10 years building internal tools, and the SaaS stack is still a nightmare

1 seyz 0 8/5/2025, 4:26:45 PM
Over the last 10 years, I founded Forest Admin and operated as CEO.

We built a SaaS used by hundreds of companies (sometimes with thousands of employees per account) to manage their internal operations.

We ate our own dog food from day one. If anyone was supposed to get this right, it was us. And yet… our SaaS stack ended up being a mess.

We had a powerful admin panel from day one. But around it?

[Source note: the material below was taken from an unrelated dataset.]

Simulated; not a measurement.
{"material": "amorphous SiO₂/largely crystalline HfO₂ with an oxide layer of 75% Ta and 25% Be", "family": "dipole layers between amorphous silica and largely crystalline hafnia", "design": {"dopant": "Ta", "codopant": "Be", "share": 25}, "added_cations_1e14_per_cm2": {"Be": 1.81, "Ta": 5.44}, "method": "Learned potentials made this structure. NEP89 quenched the two films, and PET-MAD relaxed them, and then, with every mass set to 25 u, melted the middle of the stack at 5000 K, held it at 3200 K for 4.5 ps, cooled it to 1400 K in 9 ps and then to 100 K, and relaxed it. r²SCAN at 500 eV (PAW, Γ point, dipole correction) then relaxed it for up to 12 steps, towards 0.12 eV/Å. Atoms tagged 0 stayed where the potentials put them, and those tagged 2 moved as one body. The undoped stacks' and crystalline oxides' values were calculated beforehand in the DFT code, with the same PAW files. A threshold shift is the vacuum step of a blank, which is the same stack with a layer of HfO₂, less this stack's.", "check_against_measurements": "This method missed its check: for six elements, differences between mean shifts were 0.32 V off, where 0.25 was allowed and predicting no change gives 0.44. That supports a large change's direction, and not its size. The other quantities are unchecked. No measured shift was compared for Be.", "limits": "There is no silicon channel, gate metal or fixed charge, and the layer was put at the interface by hand. The potentials have no explicit long-range electrostatics. PET-MAD's energies favour large dipoles more than r²SCAN's do, so it probably exaggerates differences between layers. The slab's free faces can set its gap. The melt's height is fixed by an assumed volume for each oxide, which the added thickness mostly repeats.", "note": "This is one small glass. Its step scatters from glass to glass by 0.6 to 1.2 V, depending on the layer, so only the mean of many is a prediction. A state's shares are as the DFT code divides it among the atoms, and another division would give other shares.", "zero_of_the_shifts": "The blank only adds HfO₂ to HfO₂, which should shift nothing, yet its vacuum step lies 0.26 ± 0.05 V from that of the stack with no layer, for an unknown cause. So the zero of these shifts is unsure by about that much, and those from the blank were mostly more negative than the measured ones. This layer's mean shift is negative from the blank and positive from the stack with no layer, so the calculation doesn't show which way it moves a threshold.", "threshold_shift_of_all_cells_V": {"mean": -0.051, "standard_error": 0.069, "cells": 128, "mean_from_the_stack_with_no_layer": 0.214}, "r2SCAN": {"vacuum_step_hafnia_less_silica_eV": -1.112, "slab_gap_eV": 3.6, "highest_filled_state_shares": {"O": 0.93, "Si": 0.0, "Hf": 0.05, "Ta": 0.02, "Be": 0.01}, "lowest_empty_state_shares": {"O": 0.35, "Si": 0.0, "Hf": 0.11, "Ta": 0.54, "Be": 0.0}, "threshold_shift_V": -0.515, "largest_force_left_eV_per_angstrom": 0.091, "dopants": {"Be": {"effective_coordination_number": 3.92, "oxygen_bond_angstrom": 1.667, "share_of_its_oxygens_on_Si": 0.0, "share_of_its_oxygens_on_Hf": 0.71}, "Ta": {"effective_coordination_number": 5.01, "oxygen_bond_angstrom": 1.953, "share_of_its_oxygens_on_Si": 0.15, "share_of_its_oxygens_on_Hf": 0.62}}, "Si_O_Si_bridges": 45, "oxygens_on_one_Si": 6, "O_O_bonds": 0}, "structure_from_the_learned_potentials": {"cell_angstrom": [10.5, 10.5, 29.0], "elements": "O O O Si O Si Si Si O O O O O O Si O Si Si O O O O O O Si O Si O O Si Si Si O Si O O O Si Si O O O O O O O O Si O O O Si O Si O O O O O O Si O Si O Si O Si O Si O Si O O O O O O O Hf O O O O O O Hf Hf Hf O Hf O Hf O O Hf O O O O O O O O O O Hf O O Hf O O O O Hf O Hf Hf O O O O Hf O Hf O O Hf O O O Hf Hf O O Hf Hf Hf Hf O Hf Hf O O Hf O O O O Ta O O O O Be O O Ta Ta O Ta O O Ta O Ta Be O O O", "tags": "1010001111111110011110001100010101011111001110111010111000000010011100001121121121221222111112221212112112221122111122222121122111112122222122211111111111111111111111111", "positions_angstrom": [[5.834, 7.361, 11.49], [4.009, 0.845, 5.77], [8.662, 0.567, 10.813], [4.506, 9.771, 5.885], [3.148, 3.468, 6.238], [2.521, 4.906, 6.834], [3.041, 4.854, 9.767], [8.998, 2.972, 9.247], [3.901, 10.244, 13.2], [8.486, 7.044, 11.827], [0.41, 1.243, 12.369], [7.321, 9.328, 12.099], [1.787, 5.352, 10.652], [10.219, 8.564, 13.102], [7.001, 2.656, 13.259], [4.399, 2.02, 8.13], [7.486, 9.611, 6.077], [4.135, 2.27, 9.725], [5.722, 1.672, 12.885], [4.09, 1.012, 10.767], [6.775, 7.252, 13.87], [7.993, 0.663, 5.936], [10.472, 0.589, 6.32], [8.596, 8.468, 5.662], [7.128, 7.739, 12.369], [6.747, 5.392, 10.052], [9.773, 7.464, 6.218], [3.448, 8.718, 5.174], [9.188, 4.302, 8.348], [4.248, 1.136, 12.404], [3.411, 1.947, 6.833], [6.589, 3.952, 10.743], [0.634, 7.739, 5.329], [1.435, 2.246, 13.154], [2.069, 1.305, 7.491], [3.037, 2.122, 12.854], [0.274, 6.173, 12.486], [7.645, 9.84, 10.581], [1.509, 5.206, 12.246], [7.606, 2.981, 10.015], [2.666, 6.396, 6.126], [0.243, 10.16, 8.716], [8.551, 8.846, 9.675], [2.83, 3.233, 9.848], [1.755, 9.598, 15.12], [9.349, 5.873, 6.146], [6.197, 9.886, 9.792], [10.055, 7.489, 11.914], [0.216, 7.977, 10.479], [8.902, 1.745, 8.214], [5.212, 3.25, 10.377], [9.834, 4.478, 6.859], [4.219, 5.731, 10.435], [9.514, 1.666, 11.638], [10.022, 2.721, 10.475], [1.863, 9.152, 7.014], [10.144, 7.732, 7.795], [6.03, 9.548, 5.304], [9.42, 3.087, 6.054], [0.948, 4.583, 7.008], [9.185, 1.55, 6.614], [3.348, 5.159, 8.192], [5.591, 6.511, 10.158], [7.209, 9.273, 7.64], [2.166, 7.961, 5.9], [8.472, 2.149, 12.785], [10.072, 8.692, 9.144], [6.744, 4.007, 12.358], [1.078, 0.036, 7.376], [4.611, 9.432, 7.483], [5.838, 8.989, 8.438], [5.655, 7.423, 8.826], [1.332, 6.964, 15.167], [8.658, 1.379, 16.633], [1.621, 4.435, 23.773], [3.081, 7.925, 19.986], [6.789, 8.109, 16.58], [4.06, 0.926, 23.823], [9.761, 0.917, 18.407], [8.3, 4.423, 20.344], [1.656, 2.688, 21.817], [3.864, 2.667, 17.923], [1.62, 0.934, 23.77], [6.873, 7.929, 23.774], [0.516, 0.972, 20.149], [5.498, 4.429, 22.3], [0.25, 4.431, 22.298], [8.166, 6.178, 23.398], [0.493, 4.384, 20.023], [7.302, 2.767, 19.732], [1.069, 2.155, 17.877], [1.959, 6.153, 19.645], [8.974, 5.799, 18.414], [4.063, 4.428, 23.824], [5.498, 0.927, 22.301], [9.311, 0.93, 23.826], [9.57, 7.334, 16.4], [1.658, 9.679, 21.816], [3.517, 6.207, 18.137], [9.314, 4.43, 23.824], [6.675, 3.615, 17.882], [0.538, 7.979, 20.201], [9.629, 2.682, 22.008], [0.517, 9.679, 18.173], [9.613, 4.197, 16.333], [8.164, 9.677, 23.399], [9.634, 9.683, 22.01], [4.381, 2.677, 22.01], [7.252, 9.62, 19.741], [3.064, 4.34, 19.717], [6.908, 6.18, 21.815], [9.632, 6.18, 22.004], [3.471, 9.59, 18.122], [4.7, 4.554, 18.376], [5.82, 7.918, 20.222], [10.489, 8.59, 15.035], [8.163, 2.679, 23.401], [4.383, 9.676, 22.008], [6.909, 9.674, 21.817], [6.872, 4.432, 23.771], [1.622, 7.928, 23.767], [2.277, 2.475, 16.338], [1.659, 6.176, 21.812], [9.901, 7.817, 18.398], [0.942, 6.612, 18.102], [4.383, 6.177, 22.008], [0.247, 0.933, 22.3], [8.29, 0.903, 19.869], [3.064, 0.943, 19.708], [5.734, 4.389, 20.125], [1.913, 9.654, 19.662], [1.937, 2.648, 19.708], [9.314, 7.928, 23.82], [9.054, 2.948, 18.565], [0.25, 7.929, 22.296], [5.501, 7.927, 22.301], [2.914, 6.177, 23.396], [2.913, 2.679, 23.399], [4.063, 7.927, 23.824], [7.328, 6.112, 19.732], [2.914, 9.676, 23.398], [6.906, 2.678, 21.818], [6.87, 0.928, 23.771], [4.586, 7.878, 18.633], [5.692, 1.094, 19.928], [1.263, 2.036, 14.738], [2.773, 5.621, 13.246], [5.984, 6.255, 18.207], [4.616, 0.76, 18.24], [7.141, 2.952, 14.843], [5.868, 9.566, 18.275], [8.339, 7.897, 19.829], [5.65, 9.974, 15.291], [9.533, 4.406, 19.278], [8.488, 9.692, 18.026], [7.65, 5.43, 16.027], [8.086, 3.212, 16.532], [2.9, 6.061, 15.084], [6.149, 1.171, 17.195], [7.209, 10.052, 16.372], [3.55, 0.836, 16.216], [1.045, 3.742, 12.704], [3.655, 9.759, 15.019], [8.662, 9.663, 15.272], [6.354, 6.621, 15.593], [9.155, 5.753, 16.706], [3.907, 7.865, 15.293], [2.503, 4.411, 15.956], [4.821, 5.531, 15.725]]}, "structure_after_r2SCAN": {"cell_angstrom": [10.5, 10.5, 29.0], "elements": "O O O Si O Si Si Si O O O O O O Si O Si Si O O O O O O Si O Si O O Si Si Si O Si O O O Si Si O O O O O O O O Si O O O Si O Si O O O O O O Si O Si O Si O Si O Si O Si O O O O O O O Hf O O O O O O Hf Hf Hf O Hf O Hf O O Hf O O O O O O O O O O Hf O O Hf O O O O Hf O Hf Hf O O O O Hf O Hf O O Hf O O O Hf Hf O O Hf Hf Hf Hf O Hf Hf O O Hf O O O O Ta O O O O Be O O Ta Ta O Ta O O Ta O Ta Be O O O", "tags": "1010001111111110011110001100010101011111001110111010111000000010011100001121121121221222111112221212112112221122111122222121122111112122222122211111111111111111111111111", "positions_angstrom": [[5.899, 7.375, 11.449], [4.009, 0.845, 5.77], [8.679, 0.596, 10.782], [4.506, 9.771, 5.885], [3.148, 3.468, 6.238], [2.521, 4.906, 6.834], [3.059, 4.888, 9.774], [8.972, 2.977, 9.232], [4.039, 10.251, 13.087], [8.519, 7.117, 11.941], [0.434, 1.3, 12.3], [7.322, 9.397, 12.079], [1.83, 5.454, 10.65], [10.34, 8.712, 13.002], [7.009, 2.767, 13.166], [4.399, 2.02, 8.13], [7.486, 9.611, 6.077], [4.115, 2.31, 9.703], [5.747, 1.775, 12.783], [4.1, 1.036, 10.711], [6.64, 7.441, 13.864], [7.993, 0.663, 5.936], [10.472, 0.589, 6.32], [8.596, 8.468, 5.662], [7.127, 7.818, 12.383], [6.777, 5.405, 9.948], [9.773, 7.464, 6.218], [3.448, 8.718, 5.174], [9.188, 4.302, 8.348], [4.298, 1.175, 12.331], [3.411, 1.947, 6.833], [6.586, 3.978, 10.649], [0.634, 7.739, 5.329], [1.463, 2.308, 13.065], [2.069, 1.305, 7.491], [3.065, 2.113, 12.823], [0.326, 6.254, 12.52], [7.651, 9.876, 10.558], [1.578, 5.316, 12.25], [7.547, 2.948, 9.933], [2.666, 6.396, 6.126], [0.243, 10.16, 8.716], [8.55, 8.854, 9.676], [2.806, 3.267, 9.849], [1.945, 9.83, 14.964], [9.349, 5.873, 6.146], [6.199, 9.906, 9.774], [10.093, 7.548, 11.92], [0.218, 7.962, 10.45], [8.902, 1.745, 8.214], [5.18, 3.312, 10.335], [9.834, 4.478, 6.859], [4.254, 5.746, 10.437], [9.513, 1.7, 11.616], [9.984, 2.786, 10.472], [1.863, 9.152, 7.014], [10.144, 7.732, 7.795], [6.03, 9.548, 5.304], [9.42, 3.087, 6.054], [0.948, 4.583, 7.008], [9.185, 1.55, 6.614], [3.348, 5.159, 8.192], [5.626, 6.513, 10.143], [7.209, 9.273, 7.64], [2.166, 7.961, 5.9], [8.474, 2.196, 12.755], [10.069, 8.694, 9.139], [6.782, 4.097, 12.247], [1.078, 0.036, 7.376], [4.611, 9.432, 7.483], [5.838, 8.989, 8.438], [5.655, 7.423, 8.826], [1.522, 7.294, 15.14], [8.716, 1.718, 16.381], [1.51, 4.799, 23.493], [2.956, 8.27, 19.702], [7.066, 8.491, 16.357], [3.949, 1.29, 23.542], [9.716, 1.258, 18.16], [8.205, 4.774, 20.088], [1.545, 3.052, 21.536], [3.953, 2.961, 17.605], [1.509, 1.299, 23.489], [6.762, 8.293, 23.493], [0.442, 1.3, 19.887], [5.387, 4.793, 22.019], [0.138, 4.796, 22.017], [8.055, 6.542, 23.117], [0.397, 4.74, 19.781], [7.222, 3.111, 19.463], [1.048, 2.449, 17.642], [1.895, 6.45, 19.38], [8.883, 6.147, 18.164], [3.952, 4.792, 23.543], [5.386, 1.291, 22.02], [9.2, 1.295, 23.545], [9.621, 7.623, 16.139], [1.547, 10.044, 21.535], [3.417, 6.552, 17.835], [9.202, 4.794, 23.543], [6.651, 4.028, 17.648], [0.413, 8.391, 19.925], [9.518, 3.047, 21.727], [0.476, 10.015, 17.852], [9.624, 4.547, 16.065], [8.053, 10.042, 23.118], [9.523, 10.047, 21.729], [4.27, 3.042, 21.73], [7.149, 9.976, 19.473], [2.976, 4.632, 19.325], [6.797, 6.544, 21.534], [9.521, 6.544, 21.724], [3.392, 9.959, 17.858], [4.643, 4.893, 17.964], [5.692, 8.24, 19.938], [10.612, 8.901, 14.911], [8.052, 3.044, 23.12], [4.272, 10.041, 21.727], [6.798, 10.038, 21.536], [6.761, 4.796, 23.49], [1.511, 8.293, 23.487], [2.305, 2.688, 16.156], [1.548, 6.541, 21.531], [9.801, 8.147, 18.176], [0.833, 6.905, 17.902], [4.272, 6.542, 21.727], [0.136, 1.297, 22.02], [8.211, 1.267, 19.608], [3.008, 1.312, 19.435], [5.628, 4.823, 19.802], [1.829, 10.014, 19.383], [1.854, 2.981, 19.478], [9.203, 8.292, 23.54], [9.003, 3.31, 18.31], [0.138, 8.293, 22.015], [5.39, 8.291, 22.02], [2.802, 6.541, 23.115], [2.802, 3.043, 23.118], [3.952, 8.291, 23.544], [7.206, 6.446, 19.46], [2.803, 10.04, 23.117], [6.795, 3.042, 21.537], [6.758, 1.292, 23.49], [4.444, 8.241, 18.346], [5.624, 1.398, 19.721], [1.233, 2.151, 14.645], [2.83, 5.763, 13.254], [5.931, 6.707, 17.832], [4.63, 1.088, 17.991], [7.103, 3.155, 14.722], [5.787, 9.852, 17.999], [8.214, 8.234, 19.567], [5.799, 10.32, 15.094], [9.444, 4.777, 19.039], [8.472, 10.049, 17.833], [7.624, 5.728, 15.845], [8.104, 3.576, 16.342], [2.978, 6.25, 15.091], [6.282, 1.496, 17.11], [7.376, 10.42, 16.118], [3.682, 1.11, 15.984], [1.152, 3.822, 12.63], [3.816, 9.954, 14.944], [8.875, 10.045, 15.061], [6.292, 6.955, 15.659], [9.156, 6.084, 16.448], [4.181, 8.074, 15.477], [2.411, 4.632, 15.868], [4.831, 5.611, 15.762]]}, "run_times": ["melt and quench of 2 cells with the learned potential PET-MAD, 64 runs (169 atoms): 2,091 to 5,476 s each on 4 vCPUs (AMD EPYC, Intel Xeon).", "r²SCAN relaxation, 128 runs (169 atoms): 141 to 1,250 s each on 16 vCPUs (AMD EPYC, Intel Xeon).", "HSE06 single point, 4 runs (169 atoms): 439 to 1,078 s each on 16 vCPUs (AMD EPYC, Intel Xeon)."]}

Chaos.

Each team had their own tools: - Sales lived in HubSpot - Support used Intercom - Docs were spread across Google Drive, Notion, and Slite - Comms happened in Slack, of course - BI ran on Metabase connected to a fragile warehouse - Automation was duct-taped with n8n - Data modeling happened in dbt, pulling from a dozen disconnected SaaS tools

But context was scattered. Workflows broke easily. APIs failed silently. Engineers debugged glue instead of shipping. The SaaS bill was huge. Onboarding/Offboarding took hours. Invoices reconciliation too. We used dozens of tools. Many forgotten, none truly integrated.

You can’t scale on a stack you don’t control. Even with the best internal tooling, if the foundation is fragmented, it will break.

At some point, engineers lost control of the stack. And I think it’s time to get it back and rebuild systems that are coherent by design.

So I’ve decided to go back to first principles. I’m bootstrapping a new company to rethink how the SaaS stack should be architected from the ground up. Not patched, rebuilt. A rethink of the foundation itself.

If you’ve hit the same wall. Too many tools, not enough truth. I’d love to hear how you approached it. Where did you start? What tradeoffs did you make? And what would you do differently, if you had to rebuild your internal stack from scratch? What should a modern foundation for SaaS systems look like?